Sat Nov 23 06:02:44 UTC 2024

> Many thanks for the information. On this base I assume that the hashing in auto_learn takes place before the subject will be rewrited.
> So if I want to train the filter with messages manually afterwards via the web interface, should I at least delete the string, for example '*** SPAM [8.57/12] ***', beforehand in order to generate correct hashes?

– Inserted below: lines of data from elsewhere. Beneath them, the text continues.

ML-r²SCAN+rVV10 gives the C49-structured TiSi2 (001)/Pd (001) interface a spacing of 1.53 Å.

ML-r²SCAN+rVV10 predicts that Tl(0001) on PbF2(110) (fluorite structure) has a spacing of 3.02 Å.

ML-r²SCAN+rVV10 predicts that Sc(0001) on Nb-ended NbB2(0001) (aluminium diboride structure) has a spacing of 2.55 Å.

ML-r²SCAN+rVV10 gives TiN(001) on LiYF4(101) (scheelite structure) a spacing of 1.96 Å.

ML-r²SCAN+rVV10 gives the IrO2 (100)/Sn (100) interface a spacing of 1.52 Å.

ML-r²SCAN+rVV10 predicts that the C54-structured TiSi2 (001)/K (110) interface has a spacing of 2.85 Å.

ML-r²SCAN+rVV10 predicts that the graphite-structured C (0001)/V (110) interface has a spacing of 1.81 Å.

ML-r²SCAN+rVV10 predicts that the tungsten carbide-structured TaN (10−10)/Rh (111) interface has a spacing of 1.97 Å.

ML-r²SCAN+rVV10 gives the TiN (001)/TiAl (101) interface a spacing of 2.09 Å.

ML-r²SCAN+rVV10 predicts that the B2O3 (01−11)/Ni (111) interface has a spacing of 2.01 Å.

ML-r²SCAN+rVV10 predicts that the V-terminated VB2 (0001)/Ba (110) interface has a spacing of 2.89 Å.

ML-r²SCAN+rVV10 gives the corundum-structured In2O3 (0001)/Al3Sc (111) interface a spacing of 1.77 Å.

ML-r²SCAN+rVV10 predicts that the HfSi2 (111)/Ce (111) interface has a spacing of 1.89 Å.

ML-r²SCAN+rVV10 predicts that the ZnO (11−20)/Ir (001) interface has a spacing of 1.96 Å.

ML-r²SCAN+rVV10 predicts that the V2C (111)/Ni (111) interface has a spacing of 1.37 Å.

ML-r²SCAN+rVV10 predicts that the Ta3N5 (011)/CoAl (110) interface has a spacing of 1.10 Å.

ML-r²SCAN+rVV10 gives the BeAl2O4 (101)/Pd (111) interface a spacing of 1.54 Å.

ML-r²SCAN+rVV10 predicts that the MoN (10−11)/CuZn (110) interface has a spacing of 2.00 Å.

ML-r²SCAN+rVV10 gives Re(0001) on BeO(10−10) (wurtzite structure) a spacing of 2.36 Å.

ML-r²SCAN+rVV10 gives the TiAl-terminated Ti3AlC (111)/Cu (001) interface a spacing of 2.02 Å.

ML-r²SCAN+rVV10 predicts that the Li3PO4 (010)/In (101) interface has a spacing of 2.93 Å.

ML-r²SCAN+rVV10 predicts that the Mo-terminated Mo2B (001)/Re (0001) interface has a spacing of 2.24 Å.

ML-r²SCAN+rVV10 gives the quartz-structured SiO2 (0001)/Cu (001) interface a spacing of 3.04 Å.

ML-r²SCAN+rVV10 predicts that the LaOBr (001)/K (110) interface has a spacing of 3.12 Å.

ML-r²SCAN+rVV10 gives Ag(111) on V2C(110) (ζ-Fe2N structure) a spacing of 1.94 Å.

ML-r²SCAN+rVV10 predicts that the BaF2 (111)/Cu3Au (111) interface has a spacing of 2.36 Å.

ML-r²SCAN+rVV10 predicts that CuAu(101) on NiSi2(110) (fluorite structure) has a spacing of 2.02 Å.

ML-r²SCAN+rVV10 predicts that the Ta2Si (101)/AgMg (110) interface has a spacing of 2.11 Å.

ML-r²SCAN+rVV10 gives the Ta2O5 (100)/Ni (001) interface a spacing of 1.68 Å.

ML-r²SCAN+rVV10 predicts that the ZrC (001)/Pt (111) interface has a spacing of 2.14 Å.

ML-r²SCAN+rVV10 predicts that the LiF (110)/Cr (110) interface has a spacing of 2.29 Å.

ML-r²SCAN+rVV10 predicts that V(110) on Sc-ended ScB2(0001) (aluminium diboride structure) has a spacing of 2.55 Å.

{"formula": "Tl2HgSiSeS3", "sg": "Cm", "xc": "ML-r²SCAN", "largest piezoelectric shear constant d [pC/N]": 51}
{"formula": "Sc2Si2O7", "sg": "P4_32_12, tetragonal", "xc": "ML-r²SCAN", "largest piezoelectric shear constant d [pC/N]": 1.31}
{"formula": "CaSc2HfTe6", "sg": "R3", "xc": "ML-r²SCAN", "largest piezoelectric shear constant d [pC/N]": 6.1}
{"formula": "Be3SeO2", "sg": "P6_3mc, hexagonal", "xc": "ML-r²SCAN", "largest piezoelectric shear constant d [pC/N]": 1.74}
LiBaInF6 (lithium barium indium fluoride) (P-31c)
functional: ML-r2SCAN
high-frequency relative permittivity: 2.10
{"formula": "ZnO/In0.1875Ga0.8125N on Al0.25Ga0.75N(0001)", "xc": "ML-HSE06 with spin–orbit coupling", "remark": "this method failed a lab check", "conduction-band edge of the second layer above that of the first layer [eV]": -0.18}
{"formula": "GaSb/Al0.5In0.5Sb heterostructure (substrate: GaSb(001))", "xc": "ML-HSE06 with spin–orbit coupling", "remark": "this method failed a lab check", "conduction-band edge of the second layer above that of the first layer [eV]": 0.37}
{"formula": "GaAs0.125Sb0.875/Hg0.25Cd0.75S on MgSe0.5Te0.5(001)", "xc": "ML-HSE06 with spin–orbit coupling", "remark": "this method failed a lab check", "conduction-band edge of the second layer above that of the first layer [eV]": -0.57}
{"formula": "In0.125Ga0.875As0.125Sb0.875/In0.125Al0.875As0.0625Sb0.9375 heterostructure (substrate: AlAs(001))", "xc": "ML-HSE06 with spin–orbit coupling", "remark": "this method failed a lab check", "conduction-band edge of the second layer above that of the first layer [eV]": -0.11}
{"formula": "Ge0.875Sn0.125/Si0.71875Ge0.28125 on Si(110)", "xc": "ML-HSE06 with spin–orbit coupling", "remark": "this method failed a lab check", "conduction-band edge of the second layer above that of the first layer [eV]": 0.20}
{"formula": "AlSb0.8125As0.1875/InP heterostructure (substrate: In0.5Ga0.5As(001))", "xc": "ML-HSE06 with spin–orbit coupling", "remark": "this method failed a lab check", "conduction-band edge of the second layer above that of the first layer [eV]": -0.58}
{"formula": "Mg0.625Cd0.375Te/MgTe heterostructure (substrate: CdTe(110))", "xc": "ML-HSE06 with spin–orbit coupling", "remark": "this method failed a lab check", "conduction-band edge of the second layer above that of the first layer [eV]": 0.42}
{"formula": "AlAs/Zn0.4375Mg0.5625S0.9375Te0.0625 on GaAs(110)", "xc": "ML-HSE06 with spin–orbit coupling", "remark": "this method failed a lab check", "conduction-band edge of the second layer above that of the first layer [eV]": -0.01}
{"formula": "Ga0.25Al0.75As/Al0.875In0.125Sb heterostructure (substrate: In0.6875Al0.3125P(001))", "xc": "ML-HSE06 with spin–orbit coupling", "remark": "this method failed a lab check", "conduction-band edge of the second layer above that of the first layer [eV]": -0.08}
{"formula": "In0.25Al0.75As0.1875Sb0.8125/In0.0625Al0.1875Ga0.75As0.25Sb0.75 heterostructure (substrate: InAs(110))", "xc": "ML-HSE06 with spin–orbit coupling", "remark": "this method failed a lab check", "conduction-band edge of the second layer above that of the first layer [eV]": -0.56}
{"formula": "Si0.65625Ge0.21875Sn0.125/Ga0.375Al0.625P heterostructure (substrate: Ge(110))", "xc": "ML-HSE06 with spin–orbit coupling", "remark": "this method failed a lab check", "conduction-band edge of the second layer above that of the first layer [eV]": 0.17}
{"formula": "Zn0.375Mg0.625Se0.625Te0.375/In0.375Al0.625Sb on InP(001)", "xc": "ML-HSE06 with spin–orbit coupling", "remark": "this method failed a lab check", "conduction-band edge of the second layer above that of the first layer [eV]": 0.05}
{"formula": "Ga0.6875In0.3125Sb/Al0.875In0.125Sb heterostructure (substrate: GaSb(110))", "xc": "ML-HSE06 with spin–orbit coupling", "remark": "this method failed a lab check", "conduction-band edge of the second layer above that of the first layer [eV]": 0.46}
{"formula": "AlAs0.0625Sb0.9375/In0.625Ga0.375As0.4375P0.5625 on InAs(001)", "xc": "ML-HSE06 with spin–orbit coupling", "remark": "this method failed a lab check", "conduction-band edge of the second layer above that of the first layer [eV]": -1.07}
{"formula": "GaP0.1875As0.8125/GaP0.4375As0.5625 heterostructure (substrate: GaAs(001))", "xc": "ML-HSE06 with spin–orbit coupling", "remark": "this method failed a lab check", "conduction-band edge of the second layer above that of the first layer [eV]": 0.15}
{"formula": "In0.5625Ga0.4375As/In0.375Al0.5Ga0.125As on InP(110)", "xc": "ML-HSE06 with spin–orbit coupling", "remark": "this method failed a lab check", "conduction-band edge of the second layer above that of the first layer [eV]": 0.48}
{"formula": "Al0.75In0.25N/Zn0.6875Mg0.3125O heterostructure (substrate: GaN(10−10))", "xc": "ML-HSE06 with spin–orbit coupling", "remark": "this method failed a lab check", "conduction-band edge of the second layer above that of the first layer [eV]": -0.02}
{"formula": "Al0.125Ga0.875As/GaAs0.0625P0.9375 on GaAs(001)", "xc": "ML-HSE06 with spin–orbit coupling", "remark": "this method failed a lab check", "conduction-band edge of the second layer above that of the first layer [eV]": -0.03}
{"formula": "AlAs0.3125P0.6875/GaAs on GaAs(001)", "xc": "ML-HSE06 with spin–orbit coupling", "remark": "this method failed a lab check", "conduction-band edge of the second layer above that of the first layer [eV]": 0.23}
{"formula": "Al0.5625Ga0.4375As0.8125P0.1875/ZnSe heterostructure (substrate: MgS0.6875Se0.3125(110))", "xc": "ML-HSE06 with spin–orbit coupling", "remark": "this method failed a lab check", "conduction-band edge of the second layer above that of the first layer [eV]": -0.36}
{"formula": "Ga0.3125Al0.6875As/GaSb0.1875As0.8125 heterostructure (substrate: GaAs(001))", "xc": "ML-HSE06 with spin–orbit coupling", "remark": "this method failed a lab check", "conduction-band edge of the second layer above that of the first layer [eV]": -0.25}
{"formula": "AlSb0.25P0.75/AlP heterostructure (substrate: GaAs(001))", "xc": "ML-HSE06 with spin–orbit coupling", "remark": "this method failed a lab check", "conduction-band edge of the second layer above that of the first layer [eV]": -0.22}
{"formula": "In0.0625Al0.75Ga0.1875As0.75P0.25/In0.125Ga0.875As0.8125P0.1875 heterostructure (substrate: GaAs(001))", "xc": "ML-HSE06 with spin–orbit coupling", "remark": "this method failed a lab check", "conduction-band edge of the second layer above that of the first layer [eV]": -0.18}
{"formula": "In0.6875Al0.3125As/Al0.75Ga0.25As0.75P0.25 on InP(001)", "xc": "ML-HSE06 with spin–orbit coupling", "remark": "this method failed a lab check", "conduction-band edge of the second layer above that of the first layer [eV]": 0.31}
{"formula": "Al0.875In0.125N/Ga0.375Al0.625N heterostructure (substrate: Al0.25Ga0.75N(0001))", "xc": "ML-HSE06 with spin–orbit coupling", "remark": "this method failed a lab check", "conduction-band edge of the second layer above that of the first layer [eV]": 0.14}
{"formula": "In0.1875Al0.5625Ga0.25Sb/In0.125Al0.375Ga0.5As heterostructure (substrate: InP(001))", "xc": "ML-HSE06 with spin–orbit coupling", "remark": "this method failed a lab check", "conduction-band edge of the second layer above that of the first layer [eV]": -0.36}
{"formula": "Si0.1875Ge0.78125Sn0.03125/Ge on Si0.75Ge0.25(110)", "xc": "ML-HSE06 with spin–orbit coupling", "remark": "this method failed a lab check", "conduction-band edge of the second layer above that of the first layer [eV]": 0.08}
{"formula": "In0.5625Al0.4375As0.5Sb0.5/Ga0.25In0.75As heterostructure (substrate: InAs(001))", "xc": "ML-HSE06 with spin–orbit coupling", "remark": "this method failed a lab check", "conduction-band edge of the second layer above that of the first layer [eV]": -0.81}
{"formula": "Al0.3125In0.6875P/Ga0.0625In0.9375As heterostructure (substrate: GaAs(001))", "xc": "ML-HSE06 with spin–orbit coupling", "remark": "this method failed a lab check", "conduction-band edge of the second layer above that of the first layer [eV]": -0.88}
{"formula": "MgSe/ZnTe0.6875Se0.3125 heterostructure (substrate: InP(001))", "xc": "ML-HSE06 with spin–orbit coupling", "remark": "this method failed a lab check", "conduction-band edge of the second layer above that of the first layer [eV]": -0.02}
{"formula": "InP0.5625As0.4375/Al0.625Ga0.375As0.25Sb0.75 heterostructure (substrate: GaAs(001))", "xc": "ML-HSE06 with spin–orbit coupling", "remark": "this method failed a lab check", "conduction-band edge of the second layer above that of the first layer [eV]": 0.49}
{"formula": "Ge0.75Si0.25/Cd0.4375Zn0.5625S heterostructure (substrate: GaP(001))", "xc": "ML-HSE06 with spin–orbit coupling", "remark": "this method failed a lab check", "conduction-band edge of the second layer above that of the first layer [eV]": -0.15}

formula, space group, functional, formation energy [eV/atom]
K3Li2SnP3, "C2/c, no. 15", ML-r²SCAN+rVV10, -0.61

LaCu3In2 (P6/mmm), (21-32) surface
functional: ML-DFT (r2SCAN)
vacuum work function: 3.67 eV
# Properties predicted by machine learning for materials that may not exist (not simulated directly)

ML-r2SCAN+U predicts that Cu3Mn(VO4)4 [#6] has a Debye temperature (ΘD) of 451 K.
ML-r²SCAN gives CuAg4Zn5 [#194] a Debye temperature (ΘD) of 247 K.
ML-r²SCAN gives GdFeCoP2 [#119] a Debye temperature (ΘD) of 468 K.
ML-r²SCAN gives Zr3Pt4In4 [#71] a Debye temperature (ΘD) of 233 K.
Estimates from a network trained on simulations for possibly hypothetical materials (not calculations):

| compound | symmetry | system | method | remark | result |
|---|---|---|---|---|---|
| ordered In0.5Al0.5P | I-42d | phosphorus antisite on the indium site, at the allowed chemical potentials that minimize its formation energy | ML-r2SCAN with HSE06 band edges | further charges may be stable | energy of defect formation with the Fermi level at the gap centre 1.95 eV |
| M′-type samarium tantalate | - | tantalum monovacancy, at the allowed chemical potentials that minimize its formation energy | ML-r2SCAN with HSE06 band edges | further charges may be stable | energy of defect formation with the Fermi level at the gap centre 4.58 eV |
| Cd2(OH)3Cl | Pnma | Cd on Cl's site, in the growth that favours it most | ML-r2SCAN with HSE06 band edges | further charges may be stable | energy of defect formation with the Fermi level at the gap centre 0.66 eV |
| GeSe2 (germanium diselenide) | I-42d | hydrogen interstitial | an ML model of the study of a defect (r2SCAN+rVV10, against HSE06's band edges) | further charges may be stable | formation energy of the defect with the Fermi level at mid-gap, under growth conditions that favour it 1.48 eV |
| PbGa2S4 | P21/c | lead monovacancy, at the allowed chemical potentials that minimize its formation energy | ML-r2SCAN with HSE06 band edges | further charges may be stable | energy of defect formation with the Fermi level at the gap centre 0.28 eV |
| Cs2Ni2PaS4 | C2/m | S vacancy, in the growth that favours it most | ML-r2SCAN with HSE06 band edges | further charges may be stable | energy of defect formation with the Fermi level at the gap centre 1.75 eV |
| BeZnTe2 | P3m1 | phosphorus on the tellurium site, at the allowed chemical potentials that minimize its formation energy | ML-r2SCAN+rVV10 with HSE06 band edges | further charges may be stable | energy of defect formation with the Fermi level at the gap centre -0.17 eV |
| MgIn2SnAs4 | I-42m | boron on the arsenic site, at the allowed chemical potentials that minimize its formation energy | ML-r2SCAN+rVV10 with HSE06 band edges | further charges may be stable | energy of defect formation with the Fermi level at the gap centre 3.44 eV |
Properties predicted by machine learning for real and hypothetical materials.

Sr$_{2}$OSe (I4/m, #87) by ML-r2SCAN and r2SCAN+rVV10 → refractive index 2.05
Ba$_{2}$GeTe$_{4}$ (P1, #1) by ML-r2SCAN and r2SCAN+rVV10 → refractive index 2.77
Rb$_{2}$Pb$_{2}$Se$_{2}$O$_{11}$ (P4$_{2}$/mnm, #136) by ML-r2SCANh, of the electrons alone, at long wavelengths → refractive index 1.94
SrCa2Cd3C6O18 (R-3) by ML-r2SCANh, of the electrons alone, at long wavelengths → refractive index 1.67
ScGeBiAs4Se7 (P-1) by ML-r2SCAN and r2SCAN+rVV10 → refractive index 3.55
CuIn$_{2}$(P$_{2}$O$_{7}$)$_{2}$ (P2$_{1}$/c, #14) by ML-HSE06 hybrid DFT → refractive index 1.647
Bi$_{3}$Ga$_{5}$S$_{12}$ (C2/m, #12) by ML-r2SCAN meta-GGA → refractive index 2.83
MgAgBr$_{6}$ (P$\bar{1}$, #2) by ML-HSE06 hybrid DFT → refractive index 2.38
Rb$_{11}$LiMn$_{4}$O$_{16}$ (Fddd, #70) by ML-HSE06 hybrid DFT → refractive index 1.69
Y$_{2}$W$_{4}$O$_{15}$ (P2$_{1}$/c, #14) by ML-r2SCAN and HSE06 → refractive index 1.75
MnZnP$_{7}$ (P1, #1) by ML-r2SCAN, of the electrons alone, at long wavelengths → refractive index 4.19
Na$_{2}$NiHfO$_{4}$ (C2/c, #15) by ML-r2SCAN+U, of the electrons alone, at long wavelengths → refractive index 1.91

{"formula": "CuSrO3H3Cl", "sg": "P21/m, no. 11", "xc": "ML-r2SCAN+rVV10", "vibrational energy at 0 K [meV/atom]": 138}
{"formula": "Al4MgO7", "sg": "C2/c, no. 15", "xc": "ML-r2SCAN shifted to the HSE06 gap", "direct absorption coefficient at 589 nm [per μm]": 0.0}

compound, symmetry, case, theory, remark, result
LiHSeO3, "P212121, #19", -, ML-r²SCAN, without LO-TO splitting, highest Γ-point phonon frequency 3059 cm⁻¹
InAl7N8, "Cm, #8", Vac_{N}, ML-HSE, further charges may be stable, (1-/0) defect level above the top of the valence band 4.3 eV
1L MoSSe (Se side down) supported on HfN(100) by ML-r2SCAN+rVV10 with HSE06 band edges (remark: this method failed a lab check) → φBn 0.4 eV
monolayer SnSe on PdBi2 by ML-r2SCAN+rVV10 with HSE06 band edges (remark: this method failed a lab check) → φBn 0.6 eV
1L phosphorene supported on Pt3Sn(111) by ML-r2SCAN+rVV10 with HSE06 band edges (remark: this method failed a lab check) → φBn 0.4 eV
1L BiOI supported on Tl(10-10) by ML-r2SCAN+rVV10 with HSE06 band edges (remark: this method failed a lab check) → φBn -0.5 eV
1L TiS3 supported on Zn(10-10) by ML-r2SCAN+rVV10 with HSE06 band edges (remark: this method failed a lab check) → φBn 0.2 eV
1L BiOBr supported on ZrTe2 by ML-r2SCAN+rVV10 with HSE06 band edges (remark: this method failed a lab check) → φBn 0.1 eV
1L Bi2Te3 supported on Pt3Sn(111) by ML-r2SCAN+rVV10 with HSE06 band edges (remark: this method failed a lab check) → φBn -0.5 eV
1L PtS2 supported on Mo(110) by ML-r2SCAN+rVV10 with HSE06 band edges (remark: this method failed a lab check) → φBn 1.3 eV
1L PtTe2 supported on Rh(111) by ML-r2SCAN+rVV10 with HSE06 band edges (remark: this method failed a lab check) → φBn 1.1 eV
1L PtTe2 supported on TiS2 by ML-r2SCAN+rVV10 with HSE06 band edges (remark: this method failed a lab check) → φBn 1.0 eV
1L WS2 supported on NbC(100) by ML-r2SCAN+rVV10 with HSE06 band edges (remark: this method failed a lab check) → φBn 0.2 eV
monolayer phosphorene on Zn(0001) by ML-r2SCAN+rVV10 with HSE06 band edges (remark: this method failed a lab check) → φBn 0.3 eV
At the ML-DFT-r2SCAN level, Zn7Cr6Re7Ag2 in No. 63 shows a resistivity at 300 K of 53 μΩ cm.
According to ML-DFT-r2SCAN, Co3Ir2Ga4Al2 in No. 164 has a plasma frequency of 4.12 eV.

I don't know for sure, but I guess rspamd does not remove a subject's spam tag in this case and it may be difficult to do so because of custom formatting (***SPAM, [SPAM], ...).
You can delete the string but I don't think it's necessary. Bayes is a statistical approach based on tokens (words) and probabilities.
Some tokens are statistically more relevant for spam mails and will be retained, insignifcant ones are expired over time.
A valid spam mail tagged with ***SPAM in the subject might initially increase the spam score, another valid mail that is about anti spam software might decrease it.
That way the token "spam" alone won't result in a higher spam probability.

See https://rspamd.com/doc/configuration/statistic.html#statistics-architecture

> This is also a problem with user-initiated training via the mail store when a message is moved into or out of the junk folder. In general, however, user training is given its own flag and given less weight in scoring.

An alternative would be to collect users' spam mails, check if they really are spam and only learn those globally.
My personal opinion is that per-user training often does more harm than good. Most users don't want to train anything, they just want spam filtered.

Best regards,
Gerald